• _YOUR ASSIGNMENT_
Give the lines below again exactly, starting with the line that holds "Mn3Sr2O8 (R-3m, No." and going on through the line that holds "CuMnHfSe4 (Imma) by".

[Stored data entries]
Simulation summary

GaCo4Fe7 (P-1, No. 2) by r²SCAN → average formation energy E_f for a vacancy set 1.43 eV
SnPtGd (P-62m, No. 189) by r²SCAN (remark: the magnetic order is undecided) → net spin moment 2.4 μ_B/atom
La2C2Se(101) (C2/c, No. 15), slab: large by the study of adsorption in HSE06 (starting from r2SCAN's structures) → E_ads(Cl) from HSE06 -2.15 eV
barium metatantalate (BaTa2O6) (P4/m, No. 83) by HSE06 → computed electronic band gap 3.8 eV; vs measured: BaTa2O6 (orthorhombic): band gap = 4.1 eV
Nb6NaSe8 (P-3, No. 147) by r2SCAN+rVV10 → net spin moment 0.0 μ_B/atom
C8O4Se2 (Pnnm, No. 58) by evGW0 → computed electronic band gap 3.4 eV
ScNiBa2AsO3 (P4/nmm, No. 129) by r²SCAN → incompressibility 90 GPa
Cs2SHI (P21/m, No. 11) by HSE06 → computed electronic band gap 4.5 eV
SnBe2SiAs4 (I-4, No. 82) by r2SCAN+rVV10 → ρ 4.73 g cm⁻³, energy relative to the most stable decomposition products 14 meV per atom, energy of cohesion 3.80 eV per atom
NiLa2Sb2 (P63/mmc, No. 194) by PBEsol → E_f -1.0 eV per atom
K2Pb3I8 (C2/m) by r2SCAN+rVV10 → net spin moment 0.0 μ_B/atom
tetrarooseveltite (bismuth arsenate) by HSE06 → computed lowest direct bandgap 4.55 eV
Hg2Ir2O7 (Fd-3m) by r²SCAN → ρ 11.21 g cm⁻³, energy relative to the most stable decomposition products -39 meV per atom, energy of cohesion 3.87 eV per atom, D(E_F) 0.44 per eV per atom
sodium calcium pyrophosphate (Na2CaP2O7) (P-1, No. 2) by an estimate of Ce³⁺'s light (r2SCAN+U ΔSCF and a learned potential's force constants) → estimated Stokes shift of the Ce³⁺ emission 0.16 eV, predicted full width at half maximum of each of the two Ce³⁺ emission sub-bands at 300 K 161 meV
ZnCd2Se3 (Imm2, No. 44) by r2SCANh → mean atomic volume 27 Å^3/atom
Sc5Sb4Te (Immm) by r²SCAN (remark: 98% if the elements aren't told apart) → dominant facet family's share of the equilibrium crystal shape (ECS) area 65 %
Nb3Gd12SbO28 (C2/m, No. 12) by r²SCAN → E_f -3.5 eV per atom
sodium erbium fluoride (NaErF4) (I41/amd, No. 141), (111) facet by r²SCAN → surface energy σ 0.6 J/m2
Mn3Sr2O8 (R-3m, No. 166) by r²SCAN → incompressibility 133 GPa
Zr16MgAs15 (Im-3m, No. 229) by r²SCAN → incompressibility 120 GPa
Ir2Pd (P-3m1) by r²SCAN → shear modulus μ 149 GPa, modulus of elasticity 384 GPa
CuMnHfSe4 (Imma) by r²SCAN → maximum atomic magnetic moment μ_max 4.04 Bohr magnetons, saturation magnetization 0.30 T, abs(P(E_F)) 96 %, energy advantage of parallel spin alignment over the best alternative arrangement 29 meV per magnetic atom
zinc oxide (ZnO) (F-43m, No. 216), P replacing O by r2SCAN, against HSE06's band edges → donor ionisation energy (E_C − E_D) 1.16 eV, acceptor transition level relative to the valence band maximum 1.99 eV, deepest defect level measured from the nearest band edge 1.16 eV
lead oxalate (PbC2O4) (C2/c, No. 15) by r2SCAN+rVV10 → net spin moment 0.0 μ_B/atom
Cu(C5H3O2N2)(N3) (C2/c, No. 15) by r2SCAN+rVV10 → interlayer sliding barrier 9.85 meV/Å², sliding barrier ΔE_slide (larger value if there are two inequivalent gaps) 9.85 meV/Å²
BeTa2B(100) (P21/m, No. 11) by the study of adsorption in HSE06+D4 (starting from r2SCAN's structures) → H adsorption energy (HSE06+D4) -1.43 eV
Ga3Y5 (P63/mcm, No. 193) by r²SCAN → maximum atomic magnetic moment μ_max 0.08 Bohr magnetons, saturation magnetization 0.05 T, abs(P(E_F)) 1 %
niobium trisulfide-I (P-1, No. 2) by r²SCAN → incompressibility 32 GPa
InSiTe3 (P-31m, No. 162), Tl interstitial by a hydrogen-like model (on r2SCAN+rVV10's band mass) (remark: a hydrogen-like estimate) → HSE06 donor ionization energy 0.02 eV, HSE06 trap depth of the deepest defect level, relative to the nearest band edge 0.02 eV
CuNi9O10 (P-1) by r2SCAN+U → incompressibility 209 GPa
Sb2O9S2 (P41212, No. 92) by r2SCAN+rVV10 → Wulff shape elongation 1, Wulff shape flatness 2.032, dominant facet family's share of the equilibrium crystal shape (ECS) area 54 %, weighted surface energy γ̄ (Wulff shape) 0.45 J/m2, formation energy ΔE_f for a 5 nm crystallite -1.398 eV per atom, Wulff shape sphericity Ψ 0.85
PbFe3(PO4)(SO4)(OH)6 (R3m) by r2SCAN+U → mean atomic volume 10 Å^3/atom; vs measured: volume = 9.90 Å³/atom (diffraction)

• _EXERCISE ANSWER_
Mn3Sr2O8 (R-3m, No. 166) by r²SCAN → incompressibility 133 GPa
Zr16MgAs15 (Im-3m, No. 229) by r²SCAN → incompressibility 120 GPa
Ir2Pd (P-3m1) by r²SCAN → shear modulus μ 149 GPa, modulus of elasticity 384 GPa
CuMnHfSe4 (Imma) by r²SCAN → maximum atomic magnetic moment μ_max 4.04 Bohr magnetons, saturation magnetization 0.30 T, abs(P(E_F)) 96 %, energy advantage of parallel spin alignment over the best alternative arrangement 29 meV per magnetic atom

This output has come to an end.